## THE PROBLEM
Please reproduce, exactly and in full, the lines running from the one that contains "TM | - | 0.81 | - |" to the end of the entries.

EXTRACTED DATA below:

| Crystal | Symmetry | System | Method | Remark | Computed electronic band gap [eV] | experiment |
|---|---|---|---|---|---|---|
| C6H5NO3 | P21/m | P = 4 GPa | LDA | - | 2.35 | - |
| SrAsH | R3m | under biaxial strain of -1.5% in the (0001) plane | PBEsol | - | 0.35 | - |
| Cd6Zn2Se5Te3 | P3m1 | - | r2SCAN | - | 0.48 | - |
| CaAgTeF | P4/nmm | - | DD-r²SCANH | - | 2.56 | - |
| WTa6 | I4/mmm | - | TM | - | 0.00 | - |
| C2N4O4Te3 | C2/c | - | TM | - | 0.81 | - |
| Pd5AuSn3 | P63/mcm | P = 7.5 GPa | HSE06 | - | 0.00 | - |
| VPtSe2Te2 | P-3m1 | - | HSE06 | - | 0.00 | - |
| wolframite-type InVO4 | P2/c | -1% biaxial strain in the (100) plane | HSE06 | - | 3.09 | - |
| post-perovskite MgGeO3 | - | P = 4 GPa | HSE06 | - | 5.03 | MgGeO3 (Pbca) at ambient pressure: optical gap 5.68 eV (polycrystal, 295 K, diffuse reflectance) |
| Z-phase TaCrN | P4/nmm | - | HSE12 | - | 0.00 | - |
| N | P21 | at 3 GPa | HSE06+D3 | - | 8.76 | N2 (Pa-3): optical gap 8.5 eV (film, 6 K, VUV absorption) |
| RbCdCO3H | P-6m2 | - | r²SCAN+D3(BJ) | - | 1.60 | - |
| BaFe4O7 | P63/m | - | HSE12 | not the ground state | 3.31 | - |
| Sn | Cmcm | under biaxial strain of +1.5% in the (001) plane | r2SCAN | doubtful: the gap is so narrow that the bands may be crossed or inverted | 0.14 | unstrained Sn (α): band gap 0.0 eV (0 K, direct) |
| MgSc2GeO6 | R3 | - | DSH | - | 7.41 | - |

End of EXTRACTED DATA.

## SOLUTION TO THE EXERCISE
| C2N4O4Te3 | C2/c | - | TM | - | 0.81 | - |
| Pd5AuSn3 | P63/mcm | P = 7.5 GPa | HSE06 | - | 0.00 | - |
| VPtSe2Te2 | P-3m1 | - | HSE06 | - | 0.00 | - |
| wolframite-type InVO4 | P2/c | -1% biaxial strain in the (100) plane | HSE06 | - | 3.09 | - |
| post-perovskite MgGeO3 | - | P = 4 GPa | HSE06 | - | 5.03 | MgGeO3 (Pbca) at ambient pressure: optical gap 5.68 eV (polycrystal, 295 K, diffuse reflectance) |
| Z-phase TaCrN | P4/nmm | - | HSE12 | - | 0.00 | - |
| N | P21 | at 3 GPa | HSE06+D3 | - | 8.76 | N2 (Pa-3): optical gap 8.5 eV (film, 6 K, VUV absorption) |
| RbCdCO3H | P-6m2 | - | r²SCAN+D3(BJ) | - | 1.60 | - |
| BaFe4O7 | P63/m | - | HSE12 | not the ground state | 3.31 | - |
| Sn | Cmcm | under biaxial strain of +1.5% in the (001) plane | r2SCAN | doubtful: the gap is so narrow that the bands may be crossed or inverted | 0.14 | unstrained Sn (α): band gap 0.0 eV (0 K, direct) |
| MgSc2GeO6 | R3 | - | DSH | - | 7.41 | - |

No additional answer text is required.